When I was in high school in New Zealand, I decided that I wanted to go to university in the United States. I contacted members of the Ivy League and a few other colleges and asked them to send me their application forms. (This was in 1999, when you couldn't do everything online yet).

Then I signed up to take the SAT and ordered such prep books as I could find on Amazon. My parents had a spare room next to our garage that smelled of exhaust fumes every time they came back with the car. In there, for the next couple of months, I spent my nights and weekends studying for the SAT " aside from doing my regular school work.

Then my mother took the two-hour drive with me up to Auckland on a Friday evening. We stayed overnight in a cheap hotel. The next morning, I went to take my SAT.

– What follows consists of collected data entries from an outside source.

First-principles data

| Formula | Symmetry | System | Method | Remark | Result |
|---|---|---|---|---|---|
| Pt3Si2 | Cmcm, orthorhombic | - | PET-OMat-S (machine-learned potential) | - | E_f -0.67 eV/atom |
| ordered AlP0.75As0.25 | P-4m2, tetragonal | -1% biaxial strain in the (001) plane | PBEsol on HSE06 bands with spin–orbit coupling | - | mean electron mobility in the plane of strain at 300 K 590.8 cm2/V·s |
| ordered YTe0.5Se0.5 | R3m, rhombohedral | +0.75% uniaxial strain along [11-20] | r2SCAN meta-GGA | - | lattice constant c 21.74 angstrom; volumetric mass density 5.983 g/cm³; mean NN distance 2.912 angstrom; shortest Y–neighbor distance in the first coordination shell 2.822 angstrom; d_max from Y to its first coordination shell 3.154 angstrom; mean transverse normal strain -0.212 % |
| ordered InSe0.75S0.25 | R3m, rhombohedral | +2% biaxial strain in the (0001) plane, other dimensions held | DD-r²SCANH | - | calculated bandgap energy 1.27 eV |
| PbMgCd2Zn2Se6 | Cm | - | r2SCAN meta-GGA | - | electron effective mass m* 0.32 m0 |
| RbLiCu2Br4 | I222, orthorhombic | - | DFT-LDA | - | calculated bandgap energy 2.05 eV |
| Rb4SnGe3Sb2Bi2 | Cm, monoclinic | - | HSE06 hybrid DFT | doubtful: the gap is so narrow that the bands may be inverted | harmonic mean of the directional hole effective masses 0.257 m0 |
| Pb3SSe2 | P-3m1, trigonal | - | HSE06 hybrid DFT | - | calculated direct band gap 0.830 eV |
| ordered Cd0.25Mg0.75O | R-3m, rhombohedral | - | DFT (PBEsol) | - | volumetric mass density 5.049 g/cm³; mean NN distance 2.145 angstrom; cell length a 3.055 angstrom; average distance from the Mg site to its 6 nearest neighbors 2.128 angstrom |
| InGaAsSb | I212121, orthorhombic | - | PET-OMAD-S (machine-learned potential) | - | E_f -0.15 eV/atom |
| Ni4Au | R-3m | - | DFT (PBEsol) | without LO-TO splitting | highest phonon wavenumber at q = 0 (without LO–TO splitting) 293 cm-1 |
| Cs2CaI3Cl | Immm, orthorhombic | - | HSE06 hybrid DFT | - | calculated bandgap energy 5.13 eV |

I also filled out the application forms by myself. My parents had suggestions. But because they were Taiwanese immigrants, I could not trust their command of English. So I ignored them. My high school teachers were happy to write letters of recommendation for me, but I doubted that any of them had ever written one to Harvard or Yale or MIT.

That was how I got accepted to Yale.

Consultants? Never heard of them.

It is not how many others do it.

Felicity Huffman, second from left, with the cast of Desperate Housewives. Huffman has been accused of involvement in a US college cheating scam. Photo: AP

Numerous wealthy parents including Hollywood celebrities like Desperate Housewives star Felicity Huffman are suspected of bribing university officials to get their children into the likes of Stanford or Yale. This news reminds me of those innocent days, when I still believed wholeheartedly in American meritocracy. Indeed, because I was the only person I knew who had got into Yale, my best guess was that the university was full of kids just like me.

I discovered soon enough how mistaken I was.

Even when I was filling out applications, I noticed one question that appeared on each university's forms: was either of my parents or any other relative an alumnus or alumna? I didn't think too much about it at the time. "No" was always the answer. My father got his master's degree from Ohio State, so I hardly came from working-class folk. But no, no one in my family had attended an elite US university.

Then I arrived on campus. One of my freshman year roommates had gone to Harvard-Westlake, the prestigious Los Angeles high school. At the time, I had never heard of Harvard-Westlake. But hey, it has "Harvard" right there in its name. Anna Paquin, the Oscar-winning actress, shared a limousine with him heading to his school prom.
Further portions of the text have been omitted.